To do:
Take the data below and copy exactly the lines starting at the one with "Ni 0.9206 0.0794 0.5447" and finishing at the one with "r2SCAN: 0.06 0.06", both included.

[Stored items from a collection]
-- Opening Marker --

Tetragonal Sr5Ag from first principles

The starting structure is a calculated one from the Alexandria database (agm003195401).

The geometry is from r2SCAN (our DFT code, 500 eV cutoff) under symmetry constraints. Values from the hybrid HSE06 (our DFT code), PBEsol (our DFT code) and the machine-learned potential PET-MAD-S 1.6 follow a separate relaxation.

Computing times, on virtual CPUs of a shared AMD EPYC server
Method | k-points | One run
r2SCAN (our DFT code) | 10×10×3 | 51 s on 1 CPU
r2SCAN (VASP) | 10×10×3 | not given
PBEsol (our DFT code) | 10×10×3 | 33 s on 1 CPU
r2SCAN+SOC (our DFT code) | 10×10×3 | 58 s on 2 CPUs
TM (VASP) | 10×10×3 | not given
HISS (our DFT code) | 8×8×3 | 54 s on 6 CPUs
HSE06 (our DFT code) | 8×8×3 | 41 s on 6 CPUs
PET-MAD-S 1.6 | n/a | under 1 s on 1 CPU
One run is the wall time to compute the 6-atom cell from scratch, at fixed geometry with those k-points, plus any analysis of its bands, orbitals and charges, which differs between methods.

HSE06 tends to make a metal's bands too wide and its moments too large, so a GGA is often nearer to measurement. The density of states is a broadened average over interpolated bands, and can be 20% or more from the value at the Fermi level itself.

data_Sr5Ag
_symmetry_space_group_name_H-M 'P4/mmm'
_symmetry_Int_Tables_number 123
_cell_length_a 4.089
_cell_length_b 4.089
_cell_length_c 16.69
_cell_angle_alpha 90
_cell_angle_beta 90
_cell_angle_gamma 90
loop_
_atom_site_label
_atom_site_fract_x
_atom_site_fract_y
_atom_site_fract_z
Sr1 0 0 0
Sr2 0 0 0.3892
Sr3 0.5 0.5 0.1937
Ag1 0.5 0.5 0.5

At 0 K, PBEsol finds no imaginary vibration at the zone centre.

Property | r2SCAN | HSE06 | PBEsol | PET-MAD-S 1.6
Formation energy (eV/atom) | −0.069 | −0.062 | −0.073 | −0.066
Volume per atom (Å³) | 46.52 | 47.71 | 43.34 | 46.39
Bulk modulus (GPa) | n/a | 14 | 16 | 14
Density of states at E_F (states/eV per atom) | 1.08 | 0.93 | 0.93 | n/a
Shear modulus (GPa) | n/a | 5 | 9 | 10
Debye temperature from elasticity (K) | n/a | 118 | 155 | 160
Highest phonon at Γ (cm⁻¹) | n/a | 105 | 117 | 109

It has no band gap in r2SCAN, and the states at the Fermi level are mainly Sr d and Sr p. It has none in HISS or HSE06 either. Local-orbital LDA in the program SIESTA disagrees on the volume per atom, giving 39.35 Å³.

Rb3Bi3Te2SSe3 (Cm)

Rb3Bi3Te2SSe3 was modelled from KBiSSe (R3m) by replacing 66.7% of the S by Te in an ordered pattern, then replacing K by Rb.

Method
HSE06: hybrid DFT, gave the structure
r2SCAN: meta-GGA DFT, relaxed for itself
PET-OMat-S: machine-learned potential, relaxed for itself

Computing times, on virtual CPUs of a shared AMD EPYC server
Method | k-points | One run
HSE06 | 2×2×2 | 86 s on 1 CPU
r2SCAN | 4×4×3 | 2.3 min on 1 CPU
r2SCAN+rVV10 | 4×4×3 | 56 s on 4 CPUs
PET-OMat-S | n/a | under 1 s on 1 CPU
One run is the wall time to compute the 12-atom cell from scratch, at fixed geometry with those k-points, plus any analysis of its bands, orbitals and charges, which differs between methods. Semilocal runs correct the energies, forces and stresses of HSE06 for a coarse k-mesh, and a single run's time leaves them out.

Spin-orbit coupling is left out of the properties listed below, though the crystal holds Bi and Te. The formation energy's elemental references include the S8 molecule. The HSE06 k-mesh is coarse, which can put its gap about 0.05 eV off.

Structure
The crystal is monoclinic (Cm). Its primitive cell in extended XYZ format, in Å:
12
Lattice="-6.5613 -3.7881 -0.0292 -0.0112 7.5958 0.0146 -2.2135 -1.278 -8.1783" pbc="T T T"
Te -2.207 -1.232 -2.291
Te -4.365 2.506 -2.291
S -6.637 -1.298 -2.582
Rb -2.205 -1.136 -8.011
Rb -4.281 2.459 -8.011
Rb -6.713 -1.342 -7.974
Se -2.258 3.89 -5.649
Se -4.442 -0.03 -5.688
Se -6.528 3.708 -5.664
Bi -6.572 1.187 -4.124
Bi -2.079 1.334 -3.971
Bi -4.453 -2.484 -4.124

Stability
At 0 K, HSE06 finds no imaginary vibration at the zone centre.

Properties
Property | HSE06 | r2SCAN | PET-OMat-S
Band gap (eV) | 1.61 | 1.35 | n/a
Formation energy (eV/atom) | −0.756 | −0.833 | −0.703
Volume per atom (Å³) | 33.95 | 34.02 | 34.79
Bulk modulus (GPa) | n/a | n/a | 27
Harmonic-mean electron mass (m_e) | n/a | 0.200 | n/a
Shear modulus (GPa) | n/a | n/a | 15

In HSE06 the gap is indirect.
In3Al2N4Sb (Cm)

This crystal was built from In3Al2As4Sb (Cm; itself made from InAs by substitution) by replacing As by N.

Method
Structure relaxed by PBEsol in a DFT program. Relaxed separately: the machine-learned potential PET-OMAD-S.

Computing times, on virtual CPUs of a shared Intel Xeon (Granite Rapids) server
Method | k-points | One run
PBEsol | 9×7×4 | 2.3 min on 2 CPUs
r2SCAN | 9×7×4 | 2.4 min on 2 CPUs
HSE06 | 5×4×2 | 4.1 min on 2 CPUs
PET-OMAD-S | n/a | under 1 s on 1 CPU
One run is the wall time to compute the 10-atom cell from scratch, at fixed geometry with those k-points, plus any analysis of its bands, orbitals and charges, which differs between methods.

The density of states is a broadened average over interpolated bands, and can be 20% or more from the value at the Fermi level itself.

Properties
Property | Method and value
Formation energy (eV/atom) | PBEsol gives −0.194, PET-OMAD-S gives −0.234
Volume per atom (Å³) | PBEsol gives 16.07, PET-OMAD-S gives 16.03
Bulk modulus (GPa) | PET-OMAD-S gives 114
Density of states at E_F (states/eV per atom) | PBEsol gives 0.15
Highest phonon at Γ (cm⁻¹) | PBEsol gives 653, PET-OMAD-S gives 673

It has no band gap in PBEsol.

Stability
At 0 K, PBEsol finds no imaginary vibration at the zone centre, though PET-OMAD-S finds it unstable, with imaginary vibration in a supercell of 80 atoms (down to 33i cm⁻¹).

Structure
data_In3Al2N4Sb
_symmetry_space_group_name_H-M 'Cm'
_symmetry_Int_Tables_number 8
_cell_length_a 18.361
_cell_length_b 3.492
_cell_length_c 5.179
_cell_angle_alpha 90
_cell_angle_beta 104.58
_cell_angle_gamma 90
loop_
_atom_site_label
_atom_site_fract_x
_atom_site_fract_y
_atom_site_fract_z
Al1 0.7023 0 0.8052
Al2 0.321 0 0.6093
N1 0.9883 0 0.0159
N2 0.5992 0 0.6128
N3 0.8051 0 0.7686
N4 0.4008 0 0.4418
In1 0.5015 0 0.7821
In2 0.0826 0 0.3558
In3 0.8897 0 0.1776
Sb1 0.2094 0 0.181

Orthorhombic BaCaZnSb2 from first principles

This crystal was derived from BaCaZnBi2 (Cmc21) by replacing Bi by Sb.

r2SCAN: meta-GGA DFT (our DFT code), gave the structure
HSE06: hybrid DFT (our DFT code), at the r2SCAN geometry

Computing times, on virtual CPUs of a shared AMD EPYC server
Method | k-points | One run
r2SCAN (our DFT code) | 5×4×5 | 2.1 min on 1 CPU
SCAN (VASP) | 5×4×5 | not given
Hartree-Fock (VASP) | 3×2×3 | not given
HSE06 (our DFT code) | 3×2×3 | 86 s on 1 CPU
One run is the wall time to compute the 10-atom cell from scratch, at fixed geometry with those k-points, plus any analysis of its bands, orbitals and charges, which differs between methods.

Spin-orbit coupling is left out of the properties listed below, though the crystal holds Sb. For the thermal conductivity, force constants were fitted to randomly displaced supercells, with k-meshes of their own, for the phonons' Boltzmann equation with three-phonon, four-phonon and isotope scattering. The crystal is perfect, ordered and at its 0 K volume, and conduction and scattering by electrons are left out. With r2SCAN or PBEsol, half of about 90 measured crystals came within a fifth and nine in ten within a factor of 2, not counting the softest and most anharmonic, for which no value is given. Heat that tunnels between modes is added, by Wigner's formula. A random alloy can conduct several times less than an ordered one, and tens of times less if its masses differ widely. A learned potential lacks long-range dipole forces, and is typically 10 to 25% from DFT.

data_BaCaZnSb2
_symmetry_space_group_name_H-M 'Cmc21'
_symmetry_Int_Tables_number 36
_cell_length_a 4.661
_cell_length_b 18.326
_cell_length_c 7.412
_cell_angle_alpha 90
_cell_angle_beta 90
_cell_angle_gamma 90
loop_
_atom_site_label
_atom_site_fract_x
_atom_site_fract_y
_atom_site_fract_z
Ca1 0 0.0168 0.7083
Zn1 0 0.5875 0.3632
Ba1 0 0.2018 0.9896
Sb1 0 0.1569 0.4609
Sb2 0 0.4412 0.4882

Band gap (eV): r2SCAN gives 0.41, HSE06 gives 0.58
Formation energy (eV/atom): r2SCAN gives −1.044
Volume per atom (Å³): r2SCAN gives 31.65
Mean lattice thermal conductivity at 300 K (W/(m K)): r2SCAN gives 1.81

In r2SCAN the gap is indirect; the valence edge is mainly Sb p. Hartree-Fock typically makes a semiconductor's gap 5.9 eV too wide. Hartree-Fock in the program VASP disagrees on the band gap, giving 5.24 eV. Local-orbital PBEsol in the program CP2K disagrees on the band gap, giving 0.00 eV.

At 0 K, r2SCAN finds no imaginary vibration at the zone centre.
Crystal record: Li6H5F (C2/m)

Li6H5F was modelled from LiF (Fm-3m) by replacing 83.3% of the F by H in an ordered pattern.

Method
We optimised the atoms and lattice with plane-wave PBEsol in VASP, keeping the symmetry. We then ran the hybrid HSEsol (VASP) on the result. For comparison we relaxed it with the machine-learned potential PET-OMAD-S and LDA (GPAW).

Computing times, on virtual CPUs of a shared Intel Xeon server
Method | k-points | One run
PBEsol (VASP) | 6×6×6 | not given
LDA (GPAW) | 6×6×6 | 49 s on 2 CPUs
HSEsol (VASP) | 3×3×3 | not given
PET-OMAD-S | n/a | under 1 s on 1 CPU
One run is the wall time to compute the 12-atom cell from scratch, at fixed geometry with those k-points, plus any analysis of its bands, orbitals and charges, which differs between methods.

Structure
{"space_group": "C2/m (No. 12)", "abc_angstrom": [4.889, 8.466, 4.889], "angles": [90, 109.5, 90], "sites": [["Li", "8j", 0.2513, 0.1656, 0.2501], ["Li", "4i", 0.2515, 0, 0.7476], ["H", "4g", 0, 0.3322, 0], ["H", "4h", 0, 0.1666, 0.5], ["H", "2a", 0, 0, 0], ["F", "2d", 0, 0.5, 0.5]]}

Li has 1 F at 1.98 to 1.99 and 5 H at 1.99 to 2.01 Å.

Properties
Band gap (eV): PBEsol gives 3.70, HSEsol gives 4.84, LDA gives 3.58
Formation energy (eV/atom): PBEsol gives −0.859, LDA gives −0.953
Volume per atom (Å³): PBEsol gives 7.95, PET-OMAD-S gives 7.91, LDA gives 7.73
Mean static permittivity: PBEsol gives 11.4
Bulk modulus (GPa): PBEsol gives 42, PET-OMAD-S gives 48, LDA gives 46
Harmonic-mean electron mass (m_e): PBEsol gives 0.504, LDA gives 0.497
Long-wavelength refractive index: PBEsol gives 1.93

In PBEsol the gap is indirect; the valence edge is mainly H s; the conduction edge is mainly Li p.

Stability
At 0 K, PBEsol finds no imaginary vibration at the zone centre. Its PBEsol energy of mixing from LiF and LiH in the Fm-3m structure is +12 meV/atom.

CaY2Pd (P4/mmm)

The starting structure is a calculated one from the Alexandria database (agm001123655).

Method
The geometry is from r2SCAN (our DFT code, 500 eV cutoff) under symmetry constraints. Single-point runs followed with the hybrid HSE06 (our DFT code). Values from PBEsol (our DFT code) and the machine-learned potential MACE-MPA-0 follow a separate relaxation.

Computing times, on virtual CPUs of a shared AMD EPYC server
Method | k-points | One run
r2SCAN (our DFT code) | 11×11×4 | 42 s on 1 CPU
r2SCAN (VASP) | 11×11×4 | not given
PBEsol (our DFT code) | 11×11×4 | 28 s on 1 CPU
TM (VASP) | 11×11×4 | not given
r2SCAN (our DFT code, second run) | 11×11×4 | 25 s on 1 CPU
HSE06 (our DFT code) | 10×10×4 | 57 s on 4 CPUs
MACE-MPA-0 | n/a | under 1 s on 1 CPU
One run is the wall time to compute the 4-atom cell from scratch, at fixed geometry with those k-points, plus any analysis of its bands, orbitals and charges, which differs between methods.

The Fermi velocity is from interpolated bands, which at times puts it 10 to 20% too low. HSE06 tends to make a metal's bands too wide and its moments too large, so a GGA is often nearer to measurement. The density of states is a broadened average over interpolated bands, and can be 20% or more from the value at the Fermi level itself.

Structure
data_CaY2Pd
_symmetry_space_group_name_H-M 'P4/mmm'
_symmetry_Int_Tables_number 123
_cell_length_a 3.577
_cell_length_b 3.577
_cell_length_c 9.265
_cell_angle_alpha 90
_cell_angle_beta 90
_cell_angle_gamma 90
loop_
_atom_site_label
_atom_site_fract_x
_atom_site_fract_y
_atom_site_fract_z
Ca1 0 0 0
Y1 0.5 0.5 0.3227
Pd1 0 0 0.5

Properties
Property | r2SCAN | HSE06 | PBEsol | MACE-MPA-0
Formation energy (eV/atom) | −0.392 | n/a | −0.358 | −0.381
Volume per atom (Å³) | 29.63 | n/a | 28.27 | 29.80
Bulk modulus (GPa) | n/a | n/a | 44 | 37
Density of states at E_F (states/eV per atom) | 0.93 | 0.72 | 1.15 | n/a
Shear modulus (GPa) | n/a | n/a | 19 | 18
Debye temperature from elasticity (K) | n/a | n/a | 221 | 214
Highest phonon at Γ (cm⁻¹) | n/a | n/a | 156 | 124
Mean Fermi velocity (10⁵ m/s) | 3.6 | 4.6 | 3.0 | n/a

It has no band gap in r2SCAN. It has none in HSE06 either. With 14×14×6 k-points in place of 11×11×4, r2SCAN gives a mean Fermi velocity of 3.9 × 10⁵ m/s.

Stability
At 0 K, PBEsol finds no imaginary vibration at the zone centre.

Crystal record: SrPbZr2O6 (I-42m)

This crystal was built from SrPbTi2O6 (I-42m; itself made from SrTiO3 by substitution) by replacing Ti by Zr.

We optimised the atoms and lattice with plane-wave PBEsol in VASP, keeping the symmetry. For comparison we relaxed it with the machine-learned potential MACE-MPA-0.

Computing times, on virtual CPUs of a shared server
Method | k-points | One run
PBEsol (VASP) | 6×6×6 | 4.5 min on 1 CPU
MACE-MPA-0 | n/a | under 1 s on 1 CPU
One run is the wall time to compute the 10-atom cell from scratch, at fixed geometry with those k-points, plus any analysis of its bands, orbitals and charges, which differs between methods.

A machine-learned potential finds that this structure, once disturbed, distorts and gains at least 10 meV per atom. Spin-orbit coupling is left out of the properties listed below, though the crystal holds Pb.

The crystal is tetragonal (I-42m). Its primitive cell in extended XYZ format, in Å:
10
Lattice="-2.8789 2.8789 4.1761 2.8789 -2.8789 4.1761 2.8789 2.8789 -4.1761" pbc="T T T"
O 1.775 1.775 2.115
O 1.104 -1.104 2.061
O -1.104 1.104 2.061
O 1.104 1.104 6.292
O 0 2.879 0
O 2.879 0 0
Zr 0 2.879 2.088
Zr 2.879 0 2.088
Sr 0 0 0
Pb 0 0 4.176

Sr has 8 O at 2.59 to 2.88 Å; Zr has 6 O at 2.09 Å; Pb has 8 O at 2.63 to 2.88 Å.

Property | PBEsol | MACE-MPA-0
Band gap (eV) | 3.34 | n/a
Formation energy (eV/atom) | −2.985 | −2.988
Volume per atom (Å³) | 13.84 | 14.53

In PBEsol the gap is nearly direct; the valence edge is mainly O p; the conduction edge is mainly Pb p and Zr d.

At 0 K, MACE-MPA-0 finds it unstable, with imaginary vibration at the zone centre (down to 92i cm⁻¹).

Crystal record: Ni3PO7 (R3m)

The starting structure is that of Fe3PO7 (R3m), with Fe replaced by Ni.

Method
VASP relaxed the atoms and the lattice in PBE+U, with PBE PAW potentials (O, P, Ni_pv), a 520 eV cutoff, Gaussian smearing of 0.05 eV, U = 6.2 eV on Ni d and 4×4×4 k-points along the computed cell's own vectors. r2SCAN was run once at that geometry, with no U, from the same starting spins. The spins are collinear and spin–orbit coupling is left out, so no moment has an orbital part. An atom's moment is the part within a sphere round it, so the atoms' moments needn't add up to the cell's. In a test, such moments on V to Ni lay typically 0.2 to 0.4 μB from measured ordered moments. In a test, a search of spin orders like the one below ended with antiparallel spins for three in four known antiferromagnets, and with parallel ones for seven in eight ferromagnets.

Computing times, on virtual CPUs of a shared Intel Xeon server
Method | k-points | Work | Runs | Total CPU time
PBE+U (VASP) | 4×4×4 | 1 cell of 22 atoms, relaxed | 27 | 24 h
r2SCAN (VASP) | 4×4×4 | 1 cell of 22 atoms, fixed geometry | 1 | 36 min
A total includes any relaxation, mostly from another method's geometry, and further runs for band edges, spin states, other properties or references, whose cells and meshes can differ.

A machine-learned potential finds that the relaxed structure, once disturbed, distorts and gains about 98 meV per atom or more. The PBE+U formation energy is against the pure elements, each relaxed by the same method but with no U on Ni. It includes the fitted corrections of Wang et al. (2021) that the Materials Project uses: −0.687 eV for each O and −2.541 eV for each Ni. In a test on known compounds, such values lay typically 0.05 eV per atom from measured enthalpies, and over 0.18 in one case of ten. It doesn't show whether the crystal is stable against other compounds.

Structure
The crystal is trigonal (R3m). Its 22-atom cell in fractional coordinates:
a, b, c = 6.499, 6.499, 6.499 Å; α, β, γ = 102.61°, 77.39°, 102.61°
O 0.7423 0.5732 0.4268
O 0.4268 0.2577 0.4268
O 0.4268 0.5732 0.7423
O 0.4779 0.8832 0.1168
O 0.3845 0.6155 0.3845
O 0.1168 0.5221 0.1168
O 0.1168 0.8832 0.4779
O 0.2423 0.0732 0.9268
O 0.9268 0.7577 0.9268
O 0.9268 0.0732 0.2423
O 0.9779 0.3832 0.6168
O 0.8845 0.1155 0.8845
O 0.6168 0.0221 0.6168
O 0.6168 0.3832 0.9779
P 0.5033 0.4967 0.5033
P 0.0033 0.9967 0.0033
Ni 0.4206 0.9553 0.4206
Ni 0.0447 0.5794 0.4206
Ni 0.4206 0.5794 0.0447
Ni 0.9206 0.4553 0.9206
Ni 0.5447 0.0794 0.9206
Ni 0.9206 0.0794 0.5447

Spin moments in μB, in the same order of atoms:
PBE+U: −0.04 −0.04 −0.04 0.42 0.06 0.42 0.42 0.04 0.04 0.04 −0.42 −0.06 −0.42 −0.42 0.02 −0.02 1.92 1.92 1.92 −1.92 −1.92 −1.92
r2SCAN: 0.06 0.06 0.06 0.42 0.15 0.42 0.42 −0.06 −0.06 −0.06 −0.42 −0.15 −0.42 −0.42 0.02 −0.02 1.81 1.81 1.81 −1.81 −1.81 −1.81

Results
Property | Method and value
Net spin moment of the 22-atom cell | PBE+U gives 0.00 μB, r2SCAN gives 0.00 μB
Formation energy | PBE+U gives −1.399 eV/atom
Volume | PBE+U gives 11.69 Å³ per atom

In PBE+U the state given has antiparallel spins that cancel, and a gap at the computed k-points. Its spins started with sizes of 1 μB on Ni. The cell was doubled to hold this order. The crystal was first relaxed from a start with parallel spins, and two other patterns of signs were then tried at that geometry. The lower lay 51 meV per atom of Ni below the first state, so it was relaxed in its turn and is the one given. The first had parallel spins, with a net moment of 17.96 μB for this cell. An order that wasn't tried may lie lower. The relaxation kept the symmetry of the atoms and their starting spins. Any distortions of under 0.02 Å were then averaged out.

-- Closing Marker --

Answer space:
Ni 0.9206 0.0794 0.5447

Spin moments in μB, in the same order of atoms:
PBE+U: −0.04 −0.04 −0.04 0.42 0.06 0.42 0.42 0.04 0.04 0.04 −0.42 −0.06 −0.42 −0.42 0.02 −0.02 1.92 1.92 1.92 −1.92 −1.92 −1.92
r2SCAN: 0.06 0.06 0.06 0.42 0.15 0.42 0.42 −0.06 −0.06 −0.06 −0.42 −0.15 −0.42 −0.42 0.02 −0.02 1.81 1.81 1.81 −1.81 −1.81 −1.81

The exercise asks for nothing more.